Goal of the exercise: According to the text on Python lists, which two methods are used to update an existing list?
*** Page extract Section Begins ***
Unlike tuples, lists python data structures are mutable. That is, we can change the content even after it is created. Again, the slicing operation helps us here

In [57]: stock_list
Out[57]: ['HP', 'GOOG', 'TSLA', 'MSFT', 'AAPL', 'AMZN', 'NLFX']
# Updating the first element
In [58]: stock_list[0] = 'NVDA'
# Updating the last 3 elements
In [59]: stock_list[-3:] = ['AMD', 'GE', 'BAC']
In [60]: stock_list
Out[60]: ['NVDA', 'GOOG', 'TSLA', 'AMD', 'GE', 'BAC']

It is also possible to add new elements to an existing list. Essentially a list is an object in Python. Hence, the list class provides various methods to be used upon the list object. There are two methods append() and extend() which are used to update an existing list.

  • append(element) method adds a single element to the end of the list. It does not return the new list, just modifies the original list.
  • extend(list2) method adds the elements in list2 to the end of the list.
In [61]: stock_list
Out[61]: ['HP', 'GOOG', 'MSFT']
In [62]: stock_list.append('AMZN')
In [63]: stock_list
Out[63]: ['HP', 'GOOG', 'MSFT', 'AMZN']

In the above example, we add a new element using the append() method. Let's add multiple elements to the list. In Python data structures, whenever we are to add multiple literal to any object, we enclose it within list i.e. using [] the square brackets. The output that we expect is the appended list with all the new elements.

In [64]: stock_list.append(['TSLA', 'GE', 'NLFX'])
In [65]: stock_list
Out[65]: ['HP', 'GOOG', 'MSFT', 'AMZN', ['TSLA', 'GE', 'NLFX']]

The output we got is not as per our expectation. Python amended the new element as a single element to the stock_list instead of appending three different elements. The extend() method is provided to achieve this in lists python data structures.
*** Page extract Section Ends ***
*** Supplied information Section Begins ***
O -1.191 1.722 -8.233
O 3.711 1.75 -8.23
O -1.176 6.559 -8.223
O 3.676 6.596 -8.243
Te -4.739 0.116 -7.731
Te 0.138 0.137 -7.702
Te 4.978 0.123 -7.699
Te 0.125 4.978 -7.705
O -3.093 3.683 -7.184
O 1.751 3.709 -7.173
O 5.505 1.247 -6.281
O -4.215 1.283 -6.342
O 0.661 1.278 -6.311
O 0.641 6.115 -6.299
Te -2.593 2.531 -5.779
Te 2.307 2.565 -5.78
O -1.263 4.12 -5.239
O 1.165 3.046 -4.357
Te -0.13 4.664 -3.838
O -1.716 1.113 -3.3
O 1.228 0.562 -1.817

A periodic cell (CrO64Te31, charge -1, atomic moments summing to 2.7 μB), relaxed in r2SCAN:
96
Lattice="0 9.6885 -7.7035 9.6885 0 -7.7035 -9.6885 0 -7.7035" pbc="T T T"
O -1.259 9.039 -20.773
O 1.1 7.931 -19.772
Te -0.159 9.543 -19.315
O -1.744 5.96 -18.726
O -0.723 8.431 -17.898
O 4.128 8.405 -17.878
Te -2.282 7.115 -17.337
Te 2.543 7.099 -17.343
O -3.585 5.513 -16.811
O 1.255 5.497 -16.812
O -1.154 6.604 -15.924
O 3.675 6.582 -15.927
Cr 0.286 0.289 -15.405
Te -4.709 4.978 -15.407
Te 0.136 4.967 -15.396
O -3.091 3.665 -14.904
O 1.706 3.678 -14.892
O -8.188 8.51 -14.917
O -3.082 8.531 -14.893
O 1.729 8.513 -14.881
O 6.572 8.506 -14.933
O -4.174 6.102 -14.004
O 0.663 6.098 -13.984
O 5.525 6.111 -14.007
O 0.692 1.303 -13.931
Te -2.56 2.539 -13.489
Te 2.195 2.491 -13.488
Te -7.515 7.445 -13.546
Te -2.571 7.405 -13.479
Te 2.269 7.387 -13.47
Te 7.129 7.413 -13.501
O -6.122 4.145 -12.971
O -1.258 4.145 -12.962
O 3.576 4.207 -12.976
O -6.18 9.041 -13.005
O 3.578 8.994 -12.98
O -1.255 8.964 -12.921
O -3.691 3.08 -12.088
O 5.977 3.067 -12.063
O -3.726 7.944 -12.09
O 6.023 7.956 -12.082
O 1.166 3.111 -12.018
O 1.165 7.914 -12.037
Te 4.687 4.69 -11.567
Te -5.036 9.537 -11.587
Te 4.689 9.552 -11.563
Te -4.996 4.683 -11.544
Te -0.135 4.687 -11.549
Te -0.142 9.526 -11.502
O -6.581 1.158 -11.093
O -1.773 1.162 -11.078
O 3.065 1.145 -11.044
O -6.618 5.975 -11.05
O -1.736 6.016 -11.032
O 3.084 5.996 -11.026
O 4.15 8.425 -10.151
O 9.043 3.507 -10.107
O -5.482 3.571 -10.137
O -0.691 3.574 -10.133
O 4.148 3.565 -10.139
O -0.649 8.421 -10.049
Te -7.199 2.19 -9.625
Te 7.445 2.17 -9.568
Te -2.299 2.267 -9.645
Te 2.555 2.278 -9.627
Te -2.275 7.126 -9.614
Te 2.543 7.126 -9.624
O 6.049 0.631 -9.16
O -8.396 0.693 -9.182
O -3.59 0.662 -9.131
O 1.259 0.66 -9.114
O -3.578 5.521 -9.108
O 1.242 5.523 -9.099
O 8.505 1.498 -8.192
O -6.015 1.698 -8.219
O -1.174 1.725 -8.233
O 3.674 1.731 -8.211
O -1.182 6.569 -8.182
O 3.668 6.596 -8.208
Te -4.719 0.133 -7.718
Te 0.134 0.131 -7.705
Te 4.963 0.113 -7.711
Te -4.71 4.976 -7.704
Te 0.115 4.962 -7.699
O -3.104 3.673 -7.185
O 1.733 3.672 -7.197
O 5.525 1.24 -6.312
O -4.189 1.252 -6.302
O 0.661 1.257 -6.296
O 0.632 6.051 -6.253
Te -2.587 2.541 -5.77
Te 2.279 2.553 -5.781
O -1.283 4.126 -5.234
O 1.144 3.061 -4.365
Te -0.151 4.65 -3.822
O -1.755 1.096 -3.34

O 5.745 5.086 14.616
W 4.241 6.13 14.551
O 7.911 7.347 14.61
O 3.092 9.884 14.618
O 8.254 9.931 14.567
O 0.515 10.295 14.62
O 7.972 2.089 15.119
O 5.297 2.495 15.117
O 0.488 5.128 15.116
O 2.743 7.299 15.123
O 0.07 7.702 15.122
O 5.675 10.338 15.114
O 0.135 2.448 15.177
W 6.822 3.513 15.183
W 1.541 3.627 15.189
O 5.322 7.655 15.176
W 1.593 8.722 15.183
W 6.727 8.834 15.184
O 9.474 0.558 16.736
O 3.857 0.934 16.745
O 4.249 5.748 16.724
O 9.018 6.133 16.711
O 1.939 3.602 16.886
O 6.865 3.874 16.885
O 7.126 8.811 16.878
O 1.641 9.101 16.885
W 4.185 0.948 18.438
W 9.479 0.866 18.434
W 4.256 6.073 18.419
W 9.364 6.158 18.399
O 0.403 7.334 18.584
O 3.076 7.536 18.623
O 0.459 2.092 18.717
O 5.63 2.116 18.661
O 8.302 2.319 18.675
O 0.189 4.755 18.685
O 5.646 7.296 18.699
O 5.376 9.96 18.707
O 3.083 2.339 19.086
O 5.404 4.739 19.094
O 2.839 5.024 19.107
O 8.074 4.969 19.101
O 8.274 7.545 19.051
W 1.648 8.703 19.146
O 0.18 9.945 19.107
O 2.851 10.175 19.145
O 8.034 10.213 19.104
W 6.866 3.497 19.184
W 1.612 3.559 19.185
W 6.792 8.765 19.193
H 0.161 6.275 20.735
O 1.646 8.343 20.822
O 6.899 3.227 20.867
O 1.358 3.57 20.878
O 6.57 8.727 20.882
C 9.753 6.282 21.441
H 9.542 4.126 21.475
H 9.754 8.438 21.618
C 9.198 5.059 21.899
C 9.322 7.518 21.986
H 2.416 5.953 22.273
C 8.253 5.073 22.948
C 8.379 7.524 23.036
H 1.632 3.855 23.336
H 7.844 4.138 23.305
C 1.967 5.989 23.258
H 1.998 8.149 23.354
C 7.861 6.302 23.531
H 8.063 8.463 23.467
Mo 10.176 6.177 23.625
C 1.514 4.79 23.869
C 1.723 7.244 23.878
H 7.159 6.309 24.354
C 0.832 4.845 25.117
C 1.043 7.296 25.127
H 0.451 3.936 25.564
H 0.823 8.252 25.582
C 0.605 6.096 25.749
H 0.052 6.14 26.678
*** Supplied information Section Ends ***
Output of the task: append() and extend()